(Task requirements): From the Azure Event Hubs overview, list every bullet point whose opening words are "Azure Event Hubs" or "Event Hubs", quoting each in full and keeping the original order.

(Supplied passage):
☆ ☆ ☆ ☆ ☆
Azure Event Hubs


Last Updated: 3/26/2022

Overview

  • Azure Event Hubs is a big data streaming platform and event ingestion (take in) service.
  • It can receive and process millions of events per second. Data sent to an event hub can be transformed and stored by using any real-time analytics provider such as Azure Stream Analytics or batching/storage adapters.
  • Azure Event Hubs represents the front door for an event pipeline, often called an event ingestor in solution architectures.
  • Event ingestor is a component or service that sits between event publishers and event consumers to decouple the production of an event stream from the consumption of those events.
  • Event Hubs is a fully managed Platform-as-a-Service (PaaS) with little configuration or management overhead.
  • Event Hubs is a time-retention durable buffer for telemetry ingress, similar to a distributed log.
  • Scaling options, like Auto-inflate, scale the number of throughput units to meet your usage needs.
  • Event Hubs uses a partitioned consumer model, enabling multiple applications to process the stream concurrently and letting you control the speed of processing.
☆ ☆ ☆ ☆ ☆
(Source data):

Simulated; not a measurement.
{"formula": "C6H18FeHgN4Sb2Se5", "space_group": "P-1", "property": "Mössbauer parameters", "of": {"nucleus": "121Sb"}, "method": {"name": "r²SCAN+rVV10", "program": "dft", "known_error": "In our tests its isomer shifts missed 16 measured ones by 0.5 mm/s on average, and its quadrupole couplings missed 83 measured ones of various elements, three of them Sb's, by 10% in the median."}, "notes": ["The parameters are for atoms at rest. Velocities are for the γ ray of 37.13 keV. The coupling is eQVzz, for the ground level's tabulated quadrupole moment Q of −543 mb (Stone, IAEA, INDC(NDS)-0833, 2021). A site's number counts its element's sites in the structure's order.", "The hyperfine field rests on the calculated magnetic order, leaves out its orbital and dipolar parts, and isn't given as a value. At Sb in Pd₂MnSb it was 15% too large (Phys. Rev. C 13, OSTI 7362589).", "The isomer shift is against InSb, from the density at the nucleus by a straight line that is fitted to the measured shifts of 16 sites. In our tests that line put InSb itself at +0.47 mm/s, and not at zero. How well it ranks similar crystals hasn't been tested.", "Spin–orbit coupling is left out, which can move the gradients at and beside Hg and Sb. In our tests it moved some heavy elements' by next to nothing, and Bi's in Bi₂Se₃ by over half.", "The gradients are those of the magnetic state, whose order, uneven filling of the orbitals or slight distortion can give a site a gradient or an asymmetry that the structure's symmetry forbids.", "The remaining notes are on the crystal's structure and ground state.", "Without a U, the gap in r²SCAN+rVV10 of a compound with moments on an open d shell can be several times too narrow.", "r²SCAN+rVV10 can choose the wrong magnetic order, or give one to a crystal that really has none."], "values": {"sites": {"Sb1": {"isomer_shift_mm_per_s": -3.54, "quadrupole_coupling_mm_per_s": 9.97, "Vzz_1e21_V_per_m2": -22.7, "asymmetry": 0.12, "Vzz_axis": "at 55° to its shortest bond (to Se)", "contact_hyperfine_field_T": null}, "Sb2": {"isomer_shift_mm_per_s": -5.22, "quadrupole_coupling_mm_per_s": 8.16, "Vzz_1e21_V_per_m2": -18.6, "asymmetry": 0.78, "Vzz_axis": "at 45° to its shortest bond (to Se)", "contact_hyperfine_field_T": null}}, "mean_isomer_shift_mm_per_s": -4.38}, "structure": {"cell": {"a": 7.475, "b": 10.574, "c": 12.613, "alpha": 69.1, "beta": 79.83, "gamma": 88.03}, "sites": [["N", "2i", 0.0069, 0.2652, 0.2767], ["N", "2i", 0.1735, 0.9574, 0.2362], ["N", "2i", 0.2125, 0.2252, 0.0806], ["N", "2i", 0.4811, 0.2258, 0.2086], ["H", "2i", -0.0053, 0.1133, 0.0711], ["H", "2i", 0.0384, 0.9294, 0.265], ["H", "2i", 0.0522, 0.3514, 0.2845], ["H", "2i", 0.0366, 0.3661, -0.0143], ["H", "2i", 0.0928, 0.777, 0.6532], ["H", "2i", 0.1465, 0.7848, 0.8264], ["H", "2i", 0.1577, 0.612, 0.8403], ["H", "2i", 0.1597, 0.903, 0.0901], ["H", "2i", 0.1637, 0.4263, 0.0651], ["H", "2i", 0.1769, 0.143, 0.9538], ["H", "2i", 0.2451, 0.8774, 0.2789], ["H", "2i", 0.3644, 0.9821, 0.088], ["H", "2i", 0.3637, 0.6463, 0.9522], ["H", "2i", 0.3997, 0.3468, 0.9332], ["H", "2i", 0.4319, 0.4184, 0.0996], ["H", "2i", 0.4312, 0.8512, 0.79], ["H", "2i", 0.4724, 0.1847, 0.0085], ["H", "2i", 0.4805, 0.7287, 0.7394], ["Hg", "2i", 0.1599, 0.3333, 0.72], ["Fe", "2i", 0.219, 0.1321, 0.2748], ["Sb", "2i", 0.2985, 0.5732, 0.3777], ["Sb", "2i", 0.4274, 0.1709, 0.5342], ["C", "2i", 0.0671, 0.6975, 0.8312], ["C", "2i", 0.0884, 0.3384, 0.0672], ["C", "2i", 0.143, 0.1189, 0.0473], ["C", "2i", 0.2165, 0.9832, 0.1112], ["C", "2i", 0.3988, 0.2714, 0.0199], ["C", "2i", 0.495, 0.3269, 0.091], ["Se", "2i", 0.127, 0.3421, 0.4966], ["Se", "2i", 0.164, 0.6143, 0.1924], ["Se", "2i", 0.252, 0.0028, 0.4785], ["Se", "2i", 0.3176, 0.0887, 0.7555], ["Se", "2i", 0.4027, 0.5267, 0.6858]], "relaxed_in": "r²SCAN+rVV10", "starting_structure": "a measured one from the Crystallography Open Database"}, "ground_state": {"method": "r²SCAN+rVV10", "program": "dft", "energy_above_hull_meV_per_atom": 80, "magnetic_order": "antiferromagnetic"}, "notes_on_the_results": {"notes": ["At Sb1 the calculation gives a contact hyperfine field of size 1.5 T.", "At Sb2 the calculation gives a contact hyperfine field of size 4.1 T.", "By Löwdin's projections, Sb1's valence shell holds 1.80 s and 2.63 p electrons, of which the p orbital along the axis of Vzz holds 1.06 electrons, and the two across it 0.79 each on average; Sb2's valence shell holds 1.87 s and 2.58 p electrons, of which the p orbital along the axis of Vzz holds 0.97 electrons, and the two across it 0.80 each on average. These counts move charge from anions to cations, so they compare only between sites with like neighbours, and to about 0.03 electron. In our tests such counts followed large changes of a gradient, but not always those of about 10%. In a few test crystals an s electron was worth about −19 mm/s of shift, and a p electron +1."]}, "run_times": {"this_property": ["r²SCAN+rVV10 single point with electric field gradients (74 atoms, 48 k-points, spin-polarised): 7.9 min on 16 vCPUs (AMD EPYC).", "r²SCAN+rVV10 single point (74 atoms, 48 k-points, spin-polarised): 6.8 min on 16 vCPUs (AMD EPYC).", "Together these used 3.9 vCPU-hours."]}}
☆ ☆ ☆ ☆ ☆
(Worked solution):
- Azure Event Hubs is a big data streaming platform and event ingestion (take in) service.
- Azure Event Hubs represents the front door for an event pipeline, often called an event ingestor in solution architectures.
- Event Hubs is a fully managed Platform-as-a-Service (PaaS) with little configuration or management overhead.
- Event Hubs is a time-retention durable buffer for telemetry ingress, similar to a distributed log.
- Event Hubs uses a partitioned consumer model, enabling multiple applications to process the stream concurrently and letting you control the speed of processing.